● **Exercise details**:
Set down every entry again exactly as it stands below.

BEGIN Material supplied

DFT results

| compound | space group | case | functional | remark | result | measured |
|---|---|---|---|---|---|---|
| InGaPAs | Pmm2 | -0.8% isotropic strain within the (001) plane | PBEsol | - | hole mass (harmonic mean over directions) 0.071 m_e; energy relative to the unstrained cell 1.022 meV/atom; mean in-plane stress, positive in tension -0.816 GPa | - |
| AlN | F-43m | at 3 GPa | r2SCAN | doubtful | hole mass (harmonic mean over directions) 0.693 m_e | - |
| C3H9ClSi | P21/m | at 2 GPa | r2SCAN+D3(BJ)-ATM | doubtful | hole mass (harmonic mean over directions) 1.593 m_e | - |
| cubic CsPbBr3 | Pm-3m | uniaxial strain ∥ [110]: +1% | PBEsol | - | hole mass (harmonic mean over directions) 0.132 m_e; energy relative to the unstrained cell 0.164 meV/atom; uniaxial stress, positive in tension 0.141 GPa | unstrained CsPbBr3 (Pnma): hole mass = 0.24 m_e (single crystal, angle-resolved photoelectron spectroscopy) |
| C10H10Cl2HgN6O2 | P-1 | - | LDA | doubtful | hole mass (harmonic mean over directions) 1.792 m_e | - |
| TlTaF8 | Amm2 | - | SCAN | doubtful | hole mass (harmonic mean over directions) 0.896 m_e | - |
| Mg3Cd2HgSe6 | P3m1 | P = 4 GPa | TASK | - | hole mass (harmonic mean over directions) 0.460 m_e | - |
| 2H-LiTaS2 | P63/mmc | -1.5% uniaxial strain along [1-100] | PBEsol | - | hole mass (harmonic mean over directions) 0.623 m_e; energy relative to the unstrained cell 2.287 meV/atom; uniaxial stress, positive in tension -3.008 GPa | - |
| KYIn2Cl6 | R3 | - | LDA | - | hole mass (harmonic mean over directions) 4.074 m_e | - |
| C8H32B6CrO2 | P2_1/c | P = 4.5 GPa | TASK | not the ground state; doubtful: the run may have ended in a false, metastable or unconverged electronic or spin state | hole mass (harmonic mean over directions) 9.057 m_e; largest spin moment on one atom 2.110 μB | - |
| C6H4Br2O2Te | Pc | - | PBEsol+D3(BJ) | - | hole mass (harmonic mean over directions) 2.103 m_e | - |
| lithium niobate-type ZnGeO3 | - | - | PBEsol+SOC | - | hole mass (harmonic mean over directions) 2.383 m_e | - |
| TlVF8 | Amm2 | +1% uniaxial strain along [001] | rSCAN | doubtful | hole mass (harmonic mean over directions) 0.903 m_e | - |
| C32H26P2O4 | P-1 | - | HSE06+D3(BJ) | doubtful | hole mass (harmonic mean over directions) 9.011 m_e | - |
| CdMg4Se3Te2 | Cm | - | LDA | - | hole mass (harmonic mean over directions) 0.560 m_e | - |
| Cu2InAlO4 | P2/m | P = 1.5 GPa | mBJ | doubtful | hole mass (harmonic mean over directions) 1.364 m_e | - |
| ThSnS3 | P2_1/m | - | r2SCAN | - | hole mass (harmonic mean over directions) 0.695 m_e; shear modulus (Hill average) 28.51 GPa; Young's modulus (Hill average) 69.63 GPa; Poisson's ratio (Hill average) 0.221; longitudinal speed of sound in a polycrystal 3.689 km/s | - |
| GaS | R-3m | +2% isotropic strain within the (10-10) plane | r2SCAN+rVV10 | - | hole mass (harmonic mean over directions) 0.597 m_e | - |
| C4H7I2NS2 | Cc | at 10 GPa | LDA | - | hole mass (harmonic mean over directions) 1.458 m_e | - |
| Pb3CdTe4 | P-43m | - | MVS | - | hole mass (harmonic mean over directions) 0.509 m_e | - |
| cinnabar-type HgO | - | -1.5% isotropic strain within the (10-10) plane | r2SCAN+D3(BJ) | doubtful | hole mass (harmonic mean over directions) 1.440 m_e | - |
| BaAl2PbO6 | R-3 | - | r2SCAN | - | hole mass (harmonic mean over directions) 1.601 m_e | - |
| Hf2FePtSb2 | I-42d | +1.2% isotropic strain within the (001) plane | AK13 | doubtful | hole mass (harmonic mean over directions) 0.399 m_e | - |
| As5P | - | free-standing 2D crystal | PBEsol | doubtful: the gap is so narrow that the bands may be inverted | hole mass (harmonic mean over directions) 0.166 m_e | - |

END Material supplied

● **Answer**:
DFT results

| compound | space group | case | functional | remark | result | measured |
|---|---|---|---|---|---|---|
| InGaPAs | Pmm2 | -0.8% isotropic strain within the (001) plane | PBEsol | - | hole mass (harmonic mean over directions) 0.071 m_e; energy relative to the unstrained cell 1.022 meV/atom; mean in-plane stress, positive in tension -0.816 GPa | - |
| AlN | F-43m | at 3 GPa | r2SCAN | doubtful | hole mass (harmonic mean over directions) 0.693 m_e | - |
| C3H9ClSi | P21/m | at 2 GPa | r2SCAN+D3(BJ)-ATM | doubtful | hole mass (harmonic mean over directions) 1.593 m_e | - |
| cubic CsPbBr3 | Pm-3m | uniaxial strain ∥ [110]: +1% | PBEsol | - | hole mass (harmonic mean over directions) 0.132 m_e; energy relative to the unstrained cell 0.164 meV/atom; uniaxial stress, positive in tension 0.141 GPa | unstrained CsPbBr3 (Pnma): hole mass = 0.24 m_e (single crystal, angle-resolved photoelectron spectroscopy) |
| C10H10Cl2HgN6O2 | P-1 | - | LDA | doubtful | hole mass (harmonic mean over directions) 1.792 m_e | - |
| TlTaF8 | Amm2 | - | SCAN | doubtful | hole mass (harmonic mean over directions) 0.896 m_e | - |
| Mg3Cd2HgSe6 | P3m1 | P = 4 GPa | TASK | - | hole mass (harmonic mean over directions) 0.460 m_e | - |
| 2H-LiTaS2 | P63/mmc | -1.5% uniaxial strain along [1-100] | PBEsol | - | hole mass (harmonic mean over directions) 0.623 m_e; energy relative to the unstrained cell 2.287 meV/atom; uniaxial stress, positive in tension -3.008 GPa | - |
| KYIn2Cl6 | R3 | - | LDA | - | hole mass (harmonic mean over directions) 4.074 m_e | - |
| C8H32B6CrO2 | P2_1/c | P = 4.5 GPa | TASK | not the ground state; doubtful: the run may have ended in a false, metastable or unconverged electronic or spin state | hole mass (harmonic mean over directions) 9.057 m_e; largest spin moment on one atom 2.110 μB | - |
| C6H4Br2O2Te | Pc | - | PBEsol+D3(BJ) | - | hole mass (harmonic mean over directions) 2.103 m_e | - |
| lithium niobate-type ZnGeO3 | - | - | PBEsol+SOC | - | hole mass (harmonic mean over directions) 2.383 m_e | - |
| TlVF8 | Amm2 | +1% uniaxial strain along [001] | rSCAN | doubtful | hole mass (harmonic mean over directions) 0.903 m_e | - |
| C32H26P2O4 | P-1 | - | HSE06+D3(BJ) | doubtful | hole mass (harmonic mean over directions) 9.011 m_e | - |
| CdMg4Se3Te2 | Cm | - | LDA | - | hole mass (harmonic mean over directions) 0.560 m_e | - |
| Cu2InAlO4 | P2/m | P = 1.5 GPa | mBJ | doubtful | hole mass (harmonic mean over directions) 1.364 m_e | - |
| ThSnS3 | P2_1/m | - | r2SCAN | - | hole mass (harmonic mean over directions) 0.695 m_e; shear modulus (Hill average) 28.51 GPa; Young's modulus (Hill average) 69.63 GPa; Poisson's ratio (Hill average) 0.221; longitudinal speed of sound in a polycrystal 3.689 km/s | - |
| GaS | R-3m | +2% isotropic strain within the (10-10) plane | r2SCAN+rVV10 | - | hole mass (harmonic mean over directions) 0.597 m_e | - |
| C4H7I2NS2 | Cc | at 10 GPa | LDA | - | hole mass (harmonic mean over directions) 1.458 m_e | - |
| Pb3CdTe4 | P-43m | - | MVS | - | hole mass (harmonic mean over directions) 0.509 m_e | - |
| cinnabar-type HgO | - | -1.5% isotropic strain within the (10-10) plane | r2SCAN+D3(BJ) | doubtful | hole mass (harmonic mean over directions) 1.440 m_e | - |
| BaAl2PbO6 | R-3 | - | r2SCAN | - | hole mass (harmonic mean over directions) 1.601 m_e | - |
| Hf2FePtSb2 | I-42d | +1.2% isotropic strain within the (001) plane | AK13 | doubtful | hole mass (harmonic mean over directions) 0.399 m_e | - |
| As5P | - | free-standing 2D crystal | PBEsol | doubtful: the gap is so narrow that the bands may be inverted | hole mass (harmonic mean over directions) 0.166 m_e | - |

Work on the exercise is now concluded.